To help coordinate test bed participants, Yokogawa Corp. of America has been enlisted as the system integrator, and operates the test bed facility. Results from the test bed will create a foundation for the field trials that will be carried out by ExxonMobil and its partners, including Aramco Services Co., BASF, ConocoPhillips, Dow, Georgia Pacific, Linde and Reliance Industries Ltd. Beyond agreeing on the need for OPA systems and their desire to accelerate development using multiple, parallel field trials, these partners will: pick their own system integrators; use O-PAS as available; share non-competitive learnings with each other; and develop additional test bed experiments. 

"Beyond adding and testing devices, one of the test bed's most important tasks is to help participants understand the O-PAS system architecture and how it all fits together," explains DeBari. "Once all the partners learn how to use O-PAS-based process control, then we'll be able go our separate ways to implement them in our individual applications.
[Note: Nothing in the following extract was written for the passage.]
MS-B86bl predicts that Fe3Mo (space group No. 223) (lattice parameters set to CrFe3 values) (remark: doubtful) has a density of electronic states g(E) within roughly 0.2 eV on either side of the Fermi level of 0.373 states/eV per atom, a spin polarization around the Fermi energy of -43.55 % and a maximum local spin moment of 2.112 μB. PBEsol+DMFT predicts that PtNi (space group No. 166) has a largest paramagnetic-state d-shell local moment at long times of 0.523 μB, a maximum equal-time d-shell moment of 1.054 μB and a QP mass enhancement of 2.396. rVV10 predicts that C5H13Cl3N2Mg (space group No. 4) has a minimum optical phonon frequency ω_min at the Γ point (imaginary modes negative) of 38.09 cm-1. PBEsol gives ZrCu4Cd (space group F-43m) (remark: without LO-TO splitting) a top zone-centre optical mode of 319 cm-1. vdW-DF-C09 predicts that ordered Mg0.2Hg0.8S0.2Te0.8 (space group No. 119) has a ΔEf of -0.27 eV atom⁻¹. SevenNet-0 (machine-learned potential) predicts that CaPdCu (space group Imma) has a minimum optical phonon frequency ω_min at the Γ point (imaginary modes negative) of 80.82 cm-1. PBEsol predicts that Sc8AsPBi6 (space group Immm) has a density of electronic states g(E) within roughly 0.4 eV on either side of the Fermi level of 0.287 states/eV per atom. LDA predicts that YBrClI (space group P-1) (+1% uniaxial strain along [010], other dimensions held) has a calculated Eg (direct) of 2.504 eV. HSE06 gives SrTe3 (space group No. 113) (1 GPa) a relative volume change of -3.018 %. GW (G0W0 from PBEsol) predicts that ordered TlBr0.8I0.2 (space group No. 12) ((001) biaxial strain, ε = +1.5%) has a calculated Eg (direct) of 3.082 eV. PBEsol gives Ru2CoPtNi2 (space group No. 99) a calculated electronic band gap of 0.00 eV. PBEsol+D3(BJ) gives CeGa (space group Cmcm) a net magnetization of 0.41 μB/atom. WC predicts that Ga2InAs2Sb (space group P3m1) has a ΔEf of -0.16 eV atom⁻¹. GLLB-SC gives elemental nitrogen (space group No. 194) ((0001) biaxial strain, ε = -2%) (remark: doubtful: the differences between the cells may be largely numerical noise or rounding) a conduction-band effective mass of 2.17 m₀. PET-OMat-S (machine-learned potential) gives La2YBiTe2 (space group No. 44) (uniaxially strained by +1.2% along [001]) a strain energy of 0.586 meV/atom and a uniaxial stress (+ tensile, − compressive) of 0.465 GPa. CHGNet 0.3.0 (machine-learned potential) gives Ti4WCu3 (space group No. 123) ((100) biaxial strain, ε = -4.5%) an average volume per atom of 14.7 A^3/atom.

Test bed experiments for functions like batch will require some more equipment, and the tests will help identify components and help developers create apps for end users, who can then pick the ones they need for their processes. We still need a critical mass of users and a supply of compelling software and hardware for O-PAS to succeed."
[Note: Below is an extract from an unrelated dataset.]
DFT results

Q: What does MACE-MPA-0 (machine-learned potential) give for cubic PbHfO3 (Pm-3m)?
A: The modulus of rigidity (Hill average) is 86.55 GPa, the E_Hill is 222.4 GPa, the C11 is 318.5 GPa, the C12 is 99.31 GPa, the C44 is 73.88 GPa and the Poisson's ratio νH in the Hill approximation is 0.285.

Stephen Smith, control systems support manager, Eastman Chemical Co., reported at the ARC event that his company joined OPAF in late January, and is intrigued by its potential to achieve interoperability, even though some questions remain. "We joined about a week ago, and we're excited about the value that OPAF may be able to provide, but some in our organization are skeptical that it will really happen and come to fruition," says Smith. "It was fairly easy to join, and we signed up for one year as a 'trial,' but if we decide it's not useful, then we can leave. For now, I think it helps to be at the table, and see what OPAF is doing and what's coming."

Enlisting everyone

Beyond recruiting more potential users, DeBari adds that software programmers, system integrators and suppliers are needed to further develop and test O-PAS and its capabilities. 
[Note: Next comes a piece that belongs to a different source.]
Computed values

According to r²SCAN+rVV10, a free-standing (112) film of 8 cation layers cut from tetragonal (P42/nmc) HfO2 (indexed on a 3.6 × 3.6 × 5.2 Å cell, with 2 × (O replaced by 2 F) on each face per 36 Å² cell) (remark: not checked against measurements; it may have no barrier to the lower form; only metastable) has an interlayer relaxation between cation layers 7 and 8 relative to the bulk (numbered from the surface with the higher vacuum level) of -5.2 %.

At the r²SCAN+rVV10 level, a free-standing (001) film of 12 cation layers cut from polar orthorhombic (Pca21) Hf0.5Zr0.5O2 (polar axis c, Hf and Zr in alternate planes, with 2 H2O taken up on each face and 1 × (H⁺ taken off on the positive face and H⁺ added on the negative face) per 26 Å² cell) (remark: not checked against measurements) shows an interlayer relaxation between cation layers 7 and 8 relative to the bulk (numbered from the positive polar surface) of -0.1 %, an interlayer relaxation between cation layers 8 and 9 relative to the bulk (numbered from the positive polar surface) of -0.1 %, an interlayer relaxation between cation layers 9 and 10 relative to the bulk (numbered from the positive polar surface) of -0.1 %, an interlayer relaxation between cation layers 10 and 11 relative to the bulk (numbered from the positive polar surface) of 0.2 % and an interlayer relaxation between cation layers 11 and 12 relative to the bulk (numbered from the positive polar surface) of -0.5 %.

According to r²SCAN+rVV10, a vacuum-separated ZrO2 (011) slab containing 8 cation planes and constructed from the non-centrosymmetric orthorhombic structure (space group Pca2_1) (polar axis along c, 4 H2O adsorbed on each surface per 38 Å² cell) (remark: not checked against measurements) has an interlayer relaxation between cation layers 7 and 8 relative to the bulk (numbered from the positive polar surface) of 0.2 %.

"Our original vision for interoperability and O-PAS was based on a system we had to put together ourselves. We wanted our devices to plug-and-play like regular stereo equipment, printers and PCs, but they need to be based on models and methods that all participants must agree on. Our goal is not to run any suppliers out of business because we continue to need them as partners, too. Plus, we also need to allow in other suppliers that may have been locked out in the past due to proprietary issues. So, we need all suppliers to maintain their support, and also help us integrate with existing systems.

"When we talked to system integrators about our OPA program, we were reminded they often buy process control solutions from third parties, but we can't just do that anymore. Marketplace competition means we all have to understand the OPA Business Guide developed by OPAF's Business Working Group, which lays out the ways for everyone to participate. In general, we're not putting as much steel on the ground as we used to, and we're also not throwing away old equipment, even though we're moving to gain new capabilities. We believe O-PAS is an excellent vehicle for achieving these new benefits. This is what our C-suite wants, and if they don't get these capabilities with O-PAS, then they're going to get them another way.

"The interoperable, interchangeable, portable, plug-and-play future we've talked about for a couple of years is now the present that we're living in, and we can't thank the vendors enough for supporting, participating and adopting openness. There's no 'if' about O-PAS anymore. It's all 'when' and that when is coming soon. Our PoC was all customized, and so the prototype's goal was to minimize customization and use available equipment, such as the Phoenix Contact and Yokogawa components that can be bought right now. We aren't seeking technology that hasn't been done before. We're seeking the equivalent of plugging in printers without having to set up a software driver, and a cell phone-style marketplace for devices in the plant that we can buy, and use the software we need from an app store without proprietary restrictions."